By Aryan Talwar & Ishita Chatterjee · · FEMA

The Reserve Bank of India's amendment to the Foreign Exchange Management (Overseas Investment) Regulations, 2022 and the corresponding Master Direction on Direct Investment by Residents in Joint Venture/Wholly Owned Subsidiary Abroad, notified on May 26, 2026, raises the omnibus route limit for outbound investments from 300 percent of net worth to 400 percent, effective June 1, 2026. This is the third revision of the omnibus limit since the FEMA OI framework was substantially re-engineered in August 2022, and it reflects the increasing scale of Indian outbound investment activity that the previous limit had begun to constrain.

The omnibus route enables Indian resident entities (companies, LLPs, partnership firms) to make overseas direct investments and overseas portfolio investments without prior RBI approval, subject to compliance with the bona fide business test, sector-specific carve-outs, and post-facto reporting. The 400 percent limit is measured against the audited net worth as per the latest financial statements (FY 2024-25 financials for investments made in June 2026 through March 2027). For a mid-cap Indian company with ₹1,000 crore net worth, the omnibus headroom is now ₹4,000 crore, up from ₹3,000 crore under the previous limit.

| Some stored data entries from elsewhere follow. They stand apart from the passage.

amorphous Sb42Te16Se42 (at.%); ML-r2SCAN+rVV10 (remark: a learned potential made the glass); formation energy per atom (E_form): -0.1 eV/atom
amorphous La46Zn40Ge14 oxide; ML-r2SCAN+rVV10 (remark: a learned potential made the glass); formation energy per atom (E_form): -2.7 eV/atom
amorphous Co45Ti22P33 (at.%); ML-r²SCAN (remark: a learned potential made the glass); formation energy per atom (E_form): -0.6 eV/atom
amorphous Ga15Ag11Ge25S49 (at.%); ML-r2SCAN+rVV10 (remark: a learned potential made the glass); formation energy per atom (E_form): -0.3 eV/atom
amorphous ZrO2–Y2O3 (76.5 mol% ZrO2, 23.5 mol% Y2O3); ML-r2SCAN+rVV10 (remark: a learned potential made the glass); formation energy per atom (E_form): -3.8 eV/atom
amorphous Ge50Zn39Ga11 oxide; ML-r2SCAN+rVV10 (remark: a learned potential made the glass); formation energy per atom (E_form): -1.7 eV/atom
amorphous Ni41Ga30Si29 oxynitride with 32% N; ML-r2SCAN+rVV10 (remark: a learned potential made the glass); formation energy per atom (E_form): -1.7 eV/atom
amorphous Al2O3–SiO2–CaO (33.3 mol% Al2O3, 33.3 mol% SiO2, 33.3 mol% CaO); ML-r2SCAN+rVV10 (remark: a learned potential made the glass); formation energy per atom (E_form): -3.2 eV/atom
amorphous B0.55Si0.45O0.9N0.55; ML-r2SCAN+rVV10 (remark: a learned potential made the glass); formation energy per atom (E_form): -2.0 eV/atom
amorphous Si0.59La0.41O0.47N0.88; ML-r2SCAN+rVV10 (remark: a learned potential made the glass); formation energy per atom (E_form): -2.1 eV/atom
amorphous Bi2O3–PbO (39.9 mol% Bi2O3, 60.1 mol% PbO); ML-r2SCAN+rVV10 (remark: a learned potential made the glass); formation energy per atom (E_form): -1.2 eV/atom
amorphous C7Si93 (ρ = 2.456 g/cm³); ML-r2SCAN+rVV10 (remark: a learned potential made the glass); formation energy per atom (E_form): 0.3 eV/atom
amorphous Ge18Te9Se73 (at.%); ML-r2SCAN+rVV10 (remark: a learned potential made the glass); formation energy per atom (E_form): -0.1 eV/atom
amorphous B42C16H5N37 (ρ = 2.965 g/cm³); ML-r2SCAN+rVV10 (remark: a learned potential made the glass); formation energy per atom (E_form): -0.5 eV/atom
amorphous Hf54La46 oxynitride with 26% N; ML-r2SCAN+rVV10 (remark: a learned potential made the glass); formation energy per atom (E_form): -3.2 eV/atom
amorphous Sn33Te38Se29; ML-r2SCAN+rVV10 (remark: a learned potential made the glass); formation energy per atom (E_form): -0.1 eV/atom
amorphous Y13P81H6 (at.%, ρ = 1.979 g/cm³); ML-r2SCAN+rVV10 (remark: a learned potential made the glass); formation energy per atom (E_form): -0.3 eV/atom
amorphous Si28Sb63Se9 (at.%); ML-r2SCAN+rVV10 (remark: a learned potential made the glass); formation energy per atom (E_form): 0.1 eV/atom
amorphous Ge70Si30; ML-r2SCAN+rVV10 (remark: a learned potential made the glass); formation energy per atom (E_form): 0.2 eV/atom
amorphous SiO2–ZnO–TiO2 (80 mol% SiO2, 16 mol% ZnO, 4 mol% TiO2); ML-r2SCAN+rVV10 (remark: a learned potential made the glass); formation energy per atom (E_form): -2.8 eV/atom
amorphous MgO–Al2O3–ZnO–Ga2O3 (51.2 mol% MgO, 14.9 mol% Al2O3, 29.8 mol% ZnO, 4.2 mol% Ga2O3); ML-r2SCAN+rVV10 (remark: a learned potential made the glass); formation energy per atom (E_form): -2.6 eV/atom
amorphous Fe81Zr6Ba5B8 (at.%); ML-r²SCAN (remark: a learned potential made the glass); formation energy per atom (E_form): 0.1 eV/atom
amorphous Si71Ge13B9P7 oxide; ML-r2SCAN+rVV10 (remark: a learned potential made the glass); formation energy per atom (E_form): -2.7 eV/atom
amorphous HfO2–Al2O3–SiO2–ZrO2 (51.7 mol% HfO2, 14.9 mol% Al2O3, 25.3 mol% SiO2, 8 mol% ZrO2); ML-r2SCAN+rVV10 (remark: a learned potential made the glass); formation energy per atom (E_form): -3.4 eV/atom
amorphous P50Mg50 oxide; ML-r2SCAN+rVV10 (remark: a learned potential made the glass); formation energy per atom (E_form): -2.7 eV/atom
amorphous Co61Nb24Lu8Mo7; ML-r²SCAN (remark: a learned potential made the glass); formation energy per atom (E_form): 0.1 eV/atom
amorphous Si19Se58S23 (at.%); ML-r2SCAN+rVV10 (remark: a learned potential made the glass); formation energy per atom (E_form): -0.2 eV/atom
amorphous Mg69Hf25Ta6 oxide; ML-r2SCAN+rVV10 (remark: a learned potential made the glass); formation energy per atom (E_form): -3.2 eV/atom
amorphous Sb14Te60S26; ML-r2SCAN+rVV10 (remark: a learned potential made the glass); formation energy per atom (E_form): 0.0 eV/atom
amorphous SnO2-In2O3 (molar ratio 79.5:20.5); ML-r2SCAN+rVV10 (remark: a learned potential made the glass); formation energy per atom (E_form): -1.8 eV/atom
amorphous Al0.58La0.2Ti0.14Hf0.08O0.64N0.64; ML-r2SCAN+rVV10 (remark: a learned potential made the glass); formation energy per atom (E_form): -2.4 eV/atom
amorphous La45Al36Sr19 oxynitride with 16% N; ML-r2SCAN+rVV10 (remark: a learned potential made the glass); formation energy per atom (E_form): -3.1 eV/atom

The bona fide business test is the substantive gatekeeper of the omnibus route, and the May 2026 amendment articulates it more clearly than prior versions of the Master Direction. Three elements must be satisfied: the investee entity must have bona fide business operations (not a shell or holding-only structure used for round-tripping or tax structuring), the investment must be commercially substantial (not a token investment used merely to establish a foreign affiliate), and the Indian investor must demonstrate a strategic rationale (downstream investment, market access, technology acquisition, or supply chain integration). The bona fide business test is documented through a board resolution and a supporting strategic rationale memo prepared at the time of remittance, and the Authorised Dealer (AD) bank handling the remittance retains the memo for audit.

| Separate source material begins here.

Predictions of a model fitted to DFT (not first-principles results):

ML-r²SCAN with HSE06's shift predicts that amorphous Zr0.63Mg0.24Si0.13O0.704N0.704 (remark: a learned potential made the glass; this method failed a lab check) has an estimated E_Tauc of 3.27 eV. ML-r²SCAN with HSE06's shift gives amorphous In56Si12S27Se5 (remark: a learned potential made the glass; this method failed a lab check) an estimated E_Tauc of 0.53 eV. ML-r²SCAN with HSE06's shift gives amorphous As39Sb14Se47 (remark: a learned potential made the glass; this method failed a lab check) an estimated E_Tauc of 1.28 eV. ML-r²SCAN with HSE06's shift predicts that amorphous 57.5Ta2O5–31.5TeO2–11HfO2 (mol%) (remark: a learned potential made the glass; this method failed a lab check) has an estimated E_Tauc of 4.36 eV. ML-r²SCAN with HSE06's shift gives amorphous Te38Si37Y25 oxide (remark: a learned potential made the glass; this method failed a lab check) an estimated E_Tauc of 4.10 eV. ML-r²SCAN with HSE06's shift predicts that amorphous Ga17S49Sb34 (remark: a learned potential made the glass; this method failed a lab check) has an estimated E_Tauc of 1.08 eV. ML-r²SCAN with HSE06's shift predicts that amorphous Ga8In5Te87 (remark: a learned potential made the glass; this method failed a lab check) has an estimated E_Tauc of 0.59 eV. ML-r²SCAN with HSE06's shift gives amorphous Nb36Ga48Se8Te8 (remark: a learned potential made the glass; this method failed a lab check) an estimated E_Tauc of 2.14 eV. ML-r²SCAN with HSE06's shift predicts that amorphous 60.7HfO2–20.9SnO2–13.6PbO–4.7Al2O3 (mol%) (remark: a learned potential made the glass; this method failed a lab check) has an estimated E_Tauc of 4.08 eV. ML-r²SCAN with HSE06's shift gives amorphous As22S78 (remark: a learned potential made the glass; this method failed a lab check) an estimated E_Tauc of 2.24 eV. ML-r²SCAN with HSE06's shift gives amorphous 68.3SiO2–16.2Al2O3–12TiO2–3.6B2O3 (mol%) (remark: a learned potential made the glass; this method failed a lab check) an estimated E_Tauc of 4.58 eV. ML-r²SCAN with HSE06's shift predicts that amorphous As56Se23Te21 (remark: a learned potential made the glass; this method failed a lab check) has an estimated E_Tauc of 0.95 eV. ML-r²SCAN with HSE06's shift predicts that amorphous 74WO3–21BaO–5TiO2 (mol%) (remark: a learned potential made the glass; this method failed a lab check) has an estimated E_Tauc of 4.27 eV. ML-r²SCAN with HSE06's shift gives amorphous Hf21Ge5Te74 (remark: a learned potential made the glass; this method failed a lab check) an estimated E_Tauc of 0.98 eV. ML-r²SCAN with HSE06's shift gives amorphous 31.9Al2O3–58.2SiO2–9.9B2O3 (mol%) (remark: a learned potential made the glass; this method failed a lab check) an estimated E_Tauc of 6.50 eV. ML-r²SCAN with HSE06's shift predicts that amorphous Ge33Sn53Se14 (remark: a learned potential made the glass; this method failed a lab check) has an estimated E_Tauc of 0.27 eV. ML-r²SCAN with HSE06's shift gives amorphous 37.9La2O3–62.1SrO (mol%) (remark: a learned potential made the glass; this method failed a lab check) an estimated E_Tauc of 4.36 eV. ML-r²SCAN with HSE06's shift predicts that amorphous 75.8TiO2–13Nb2O5–11.2Ta2O5 (mol%) (remark: a learned potential made the glass; this method failed a lab check) has an estimated E_Tauc of 4.10 eV. ML-r²SCAN with HSE06's shift gives amorphous Al70Sr30 oxide (remark: a learned potential made the glass; this method failed a lab check) an estimated E_Tauc of 5.27 eV. ML-r²SCAN with HSE06's shift predicts that amorphous Ti38S30Se32 (remark: a learned potential made the glass; this method failed a lab check) has an estimated E_Tauc of 1.99 eV. ML-r²SCAN with HSE06's shift predicts that amorphous Nb66Ta34 oxide (remark: a learned potential made the glass; this method failed a lab check) has an estimated E_Tauc of 4.22 eV. ML-r²SCAN with HSE06's shift gives amorphous Hf0.56Zr0.32Al0.12O1.534N0.271 (remark: a learned potential made the glass; this method failed a lab check) an estimated E_Tauc of 4.00 eV. ML-r²SCAN with HSE06's shift gives amorphous Hf0.59B0.41O0.879N0.611 (remark: a learned potential made the glass; this method failed a lab check) an estimated E_Tauc of 3.80 eV. ML-r²SCAN with HSE06's shift gives amorphous 45.1TiO2–39.3SiO2–15.6B2O3 (mol%) (remark: a learned potential made the glass; this method failed a lab check) an estimated E_Tauc of 4.58 eV. ML-r²SCAN with HSE06's shift predicts that amorphous Zn66Ni17Ga17 oxide (remark: a learned potential made the glass; this method failed a lab check) has an estimated E_Tauc of 2.51 eV. ML-r²SCAN with HSE06's shift gives amorphous Si44As11Te45 (remark: a learned potential made the glass; this method failed a lab check) an estimated E_Tauc of 1.11 eV. ML-r²SCAN with HSE06's shift gives amorphous Hf0.75Al0.25O0.714N0.774 (remark: a learned potential made the glass; this method failed a lab check) an estimated E_Tauc of 3.36 eV. ML-r²SCAN with HSE06's shift predicts that amorphous 51ZrO2–23HfO2–21WO3–5TiO2 (mol%) (remark: a learned potential made the glass; this method failed a lab check) has an estimated E_Tauc of 4.20 eV. ML-r²SCAN with HSE06's shift gives amorphous Si0.45Al0.41Y0.14O1.05N0.45 (remark: a learned potential made the glass; this method failed a lab check) an estimated E_Tauc of 5.06 eV. ML-r²SCAN with HSE06's shift predicts that amorphous Si0.39W0.36Ta0.25O1.042N0.962 (remark: a learned potential made the glass; this method failed a lab check) has an estimated E_Tauc of 3.24 eV. ML-r²SCAN with HSE06's shift predicts that amorphous 90.1TiO2–9.9Ta2O5 (mol%) (remark: a learned potential made the glass; this method failed a lab check) has an estimated E_Tauc of 4.07 eV. ML-r²SCAN with HSE06's shift predicts that amorphous Ge62Se20Te18 (remark: a learned potential made the glass; this method failed a lab check) has an estimated E_Tauc of 0.42 eV.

The sector-specific carve-outs that operate outside the omnibus route remain unchanged. Real estate investments outside India are restricted and can only be made through specified vehicles such as real estate investment trusts in approved jurisdictions. Banking and insurance investments require sector-specific RBI or IRDAI approval. Investments in jurisdictions on the FATF non-cooperative jurisdiction list (currently North Korea, Iran, Myanmar) require government route approval under Press Note 3. Strategic sector investments, defence-related, dual-use technology, sensitive infrastructure, require Press Note 3 approval regardless of investment size.

The compliance workflow for an omnibus route investment runs through five steps: (a) board resolution authorising the investment with the strategic rationale, (b) net worth certification by a registered Chartered Accountant covering the proposed investment amount within the 400 percent limit, (c) Authorised Dealer bank submission of the Form ODI Part I with supporting documents, (d) outward remittance through the AD bank, and (e) Form APR (Annual Performance Report) filing within 6 months of the investee company's financial year-end. Non-filing of Form APR is the most common FEMA contravention in the outbound investment space and triggers compounding under Section 13 of FEMA.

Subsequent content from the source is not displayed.